This is the type of spiritual sickness that goes undiagnosed. Many of these people are not able to love anyone, nor do they feel deeply loved by others. Don’t misunderstand this assertion. I’m not calling them “bad people.” I’m arguing that there are a lot of people who’ve been living anti-social lifestyles for so long, that there are dopaminergic justifications in their daily routines that mitigate their suffering just enough to justify the pain of bearing the human condition. Translation: “Who can blame them for having a few drinks? Or judging people on social media? Who are you to deny me my cigarettes? For God’s sake they just legalized it. It’s just weed.

Often, these people are “engaged” in the Church – hiding in plain sight. They might even be involved in a ministry or two. They have friends. People like them. They have a smart, cynical sense of humor, but deep down, they’re hurting, and they feel a desperation they can’t fully articulate – but they know their own salvation is a non-starter. I know this because I’ve been one of these people and I’m friends with several people who’ve fallen into this category.

This is no one’s fault, per se. This is just a byproduct of living in a consumerist culture and letting it get the best of us. The Marketing Machine is persuasive. Roughly 25% of our economy is marketing (advertising, sales, branding, etc. all fall under that umbrella). Clearly, our culture is sick, but this book is not a manifesto on social pathology. I’m merely trying to explain how spiritual sickness can be covert, and in many cases, go completely unnoticed.

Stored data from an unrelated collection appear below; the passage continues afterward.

Calculated properties

| Compound | Symmetry | Case | Functional | n-type Seebeck coefficient S (n = 10²¹ cm⁻³, T = 600 K, τ⁻¹ ∝ DOS) [uV/K] | Thermopower at 600 K for hole doping of 10²¹ cm⁻³ in the DOS scattering model [uV/K] |
|---|---|---|---|---|---|
| barium titanium tin oxide Ba₂TiSnO₆ | Fm3̄m, no. 225 | temperature: 600, bands: hse06, doping: 21 | Boltzmann transport with scattering in proportion to the density of states (r2SCAN's bands fitted to HSE06's, with spin-orbit coupling) | -47 | 181 |
| PbPtCl₆ (lead hexachloroplatinate) | R3̄m, no. 166 | - | scattering in proportion to the density of states in r2SCAN with spin-orbit coupling | -71 | 207 |
| strontium palladium hydride Sr₂PdH₄ | Pnma, no. 62 | temperature: 600, bands: hse06, doping: 21 | Boltzmann transport with scattering in proportion to the density of states (r2SCAN's bands fitted to HSE06's, with spin-orbit coupling) | -39 | 24 |
| Na2PdH4 | I4/mmm | temperature: 600, bands: hse06, doping: 21 | Boltzmann transport with scattering in proportion to the density of states (r2SCAN's bands fitted to HSE06's, with spin-orbit coupling) | -37 | 141 |
| KSe | Immm | temperature: 600, doping: 21 | scattering in proportion to the density of states in r2SCAN with spin-orbit coupling | -95 | 38 |
| potassium copper hydride KCuH₂ | C2/c, no. 15 | temperature: 600, bands: hse06, doping: 21 | Boltzmann transport with scattering in proportion to the density of states (r2SCAN's bands fitted to HSE06's, with spin-orbit coupling) | -23 | 126 |
| lithium zirconium phosphide Li₂ZrP₂ | P3̄m1, no. 164 | temperature: 600, doping: 21 | scattering in proportion to the density of states in r2SCAN with spin-orbit coupling | -24 | 26 |
| PdO₂ (palladium dioxide) | Pnnm, no. 58 | temperature: 600, doping: 21 | scattering in proportion to the density of states in r2SCAN with spin-orbit coupling | -165 | 113 |
| Rb2Ni3S4 | Fmmm | temperature: 600, bands: hse06, doping: 21 | Boltzmann transport with scattering in proportion to the density of states (r2SCAN's bands fitted to HSE06's, with spin-orbit coupling) | -88 | 101 |
| barium magnesium phosphide BaMg₂P₂ | P3̄m1, no. 164 | temperature: 600, doping: 21 | scattering in proportion to the density of states in r2SCAN with spin-orbit coupling | -49 | 63 |
| thallium niobium sulfide Tl₃NbS₄ | I4̄3m, no. 217 | temperature: 600, doping: 21 | scattering in proportion to the density of states in r2SCAN with spin-orbit coupling | -4 | 97 |
| rubidium calcium hydride Rb₂CaH₄ | I4/mmm, no. 139 | temperature: 600, bands: hse06, doping: 21 | Boltzmann transport with scattering in proportion to the density of states (r2SCAN's bands fitted to HSE06's, with spin-orbit coupling) | -60 | 152 |
| potassium silver titanium selenide KAg₃TiSe₄ | P4̄3m, no. 215 | - | scattering in proportion to the density of states in r2SCAN with spin-orbit coupling | -75 | 70 |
Calculated properties

formula; space group; case; functional; result
Cd3PBi; Cmme, no. 67; at 2 GPa; PBE; theoretical band gap 0.00 eV
AgY2KO4; C2/m, no. 12; -2.4% biaxial strain in the (010) plane; PBEsol; "longest center-to-vertex distance in the Ag coordination polyhedron 2.641 angstrom; out-of-plane strain ε⊥ for the (010) orientation 1.599 %"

formula  case  functional  remark  core-level O 1s binding energy (from the vacuum level of the adsorbate-free surface, calibrated to one measured line) [eV]  core-level O 1s binding-energy shift (relative to the substrate's own line) [eV]
(101) surface of α-cristobalite SiO2 with a single-silanol density of 4.9 nm⁻²  O atom (in Cl3GeH2HfO3; bonded to H and Ge; accepting an H bond from O, donating an H bond to O; one of 2 alike) of the adsorbed product of the step Ge-O-H* + HfCl4 → Ge-O-HfCl3* + HCl (earlier: GeCl4 binds at O-H and loses Cl as HCl, then H2O replaces the grafted group's Cl with OH, releasing HCl (three times)), surface coverage 0.61 nm⁻²  HSE06 ΔSCF on r2SCAN+rVV10 geometries  its lab check passed, but had no case like this; the product may have lower forms  537.88  -0.07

Computed values

[DFT (PBEsol)] W4Nb2C3Si3 [P3m1, No. 156]: resistivity at 300 K = 95.8 μΩ cm
[DFT (PBEsol)] Pt2Ga2Al [P-3m1, No. 164]: resistivity at 300 K = 10.4 μΩ cm
[r2SCAN meta-GGA] ZrTa2Mo [P4/mmm, No. 123]: resistivity at 300 K = 32.9 μΩ cm
[r2SCAN meta-GGA] BaAu2Al3 [P6/mmm, No. 191]: resistivity at 300 K = 16.0 μΩ cm
[r2SCAN meta-GGA] LaNi2Ga [P63/mmc, No. 194]: resistivity at 300 K = 29.9 μΩ cm
[DFT (PBEsol)] V2In [I4/mmm, No. 139], +3% uniaxial strain along [001], other dimensions held: resistivity at 300 K = 17.4 μΩ cm
[DFT (PBEsol)] SrPd2Zn [R-3m]: resistivity at 300 K = 6.9 μΩ cm
[DFT (PBEsol)] Hf3Zn2In [P4/mmm]: resistivity at 300 K = 27.2 μΩ cm
[DFT (PBEsol)] Mo3W5 [Cmmm, No. 65], on the lattice of Ta3W5: resistivity at 300 K = 6.8 μΩ cm
[r2SCAN meta-GGA] YRhP [P-62m, No. 189]: resistivity at 300 K = 175.1 μΩ cm
[r2SCAN meta-GGA] MgPd5Se [P4/mmm, No. 123]: resistivity at 300 K = 27.3 μΩ cm
[DFT (PBEsol)] Sc2CoAl8 [P4/mmm, No. 123]: resistivity at 300 K = 11.8 μΩ cm
[DFT (PBEsol)] MgLaAgSi2 [I-4m2, No. 119]: resistivity at 300 K = 36.8 μΩ cm
[DFT (PBEsol)] NbN [Cm, No. 8]: resistivity at 300 K = 68.4 μΩ cm [experimental value: NbN (phase not stated): resistivity = 60 μΩ cm (293 K)]
[r2SCAN meta-GGA] hexagonal HfB2 (remark: doubtful: two programs disagree under PBEsol): resistivity at 300 K = 5.0 μΩ cm [experimental value: resistivity = 9 μΩ cm (hexagonal)]
[DFT (PBEsol)] TaMoN2 [Pmm2, No. 25]: resistivity at 300 K = 20.1 μΩ cm
[DFT (PBEsol)] Mo2Si [I4/mmm]: resistivity at 300 K = 32.2 μΩ cm
[DFT (PBEsol)] Y5RuAl4 [P4/mmm, No. 123]: resistivity at 300 K = 30.9 μΩ cm
[r2SCAN meta-GGA] WZn [P21/m, No. 11]: resistivity at 300 K = 15.3 μΩ cm
[DFT (PBEsol)] TaV3In2C2 [P3m1, No. 156]: resistivity at 300 K = 25.9 μΩ cm
[r2SCAN meta-GGA] SrPtSb [P-6m2, No. 187] (remark: doubtful: two programs disagree under PBEsol): resistivity at 300 K = 25.7 μΩ cm
[DFT (PBEsol)] Nb2PtPd [I4/mmm, No. 139], on the lattice of Nb2PtNi: resistivity at 300 K = 8.3 μΩ cm
[DFT (PBEsol)] Y2ZnGa [P4/mmm, No. 123]: resistivity at 300 K = 36.9 μΩ cm
[r2SCAN meta-GGA] RhPdCu6 [P4/mmm, No. 123]: resistivity at 300 K = 7.3 μΩ cm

Computed values

Crystal, Symmetry, Theory, Bulk modulus [GPa]
Al5 As4 Ga1 Sb2, "P2, no. 3", SevenNet-l3i5+D3(BJ) (machine-learned potential), 65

This book is meant to show you why and how to tell spiritually inspiring stories which can live on the other six days of the week. This book is meant to convince you that telling stories that matter will save lives. For some, spiritual death happens long before actual death. A trauma that goes unresolved can haunt a person for a lifetime. What if you had the opportunity to uncover these traumas and show people how to heal them? You would then be doing the deepest work your ministry calls you to do.

This book and the resources on our website will show you how to help people courageously confront their spiritual wounds. These are the wounds that hold us back from having a sustained connection to God and to the people in our lives.

We need to start talking more about the source of pain in people’s lives – and let Church be the arena in which we have this conversation.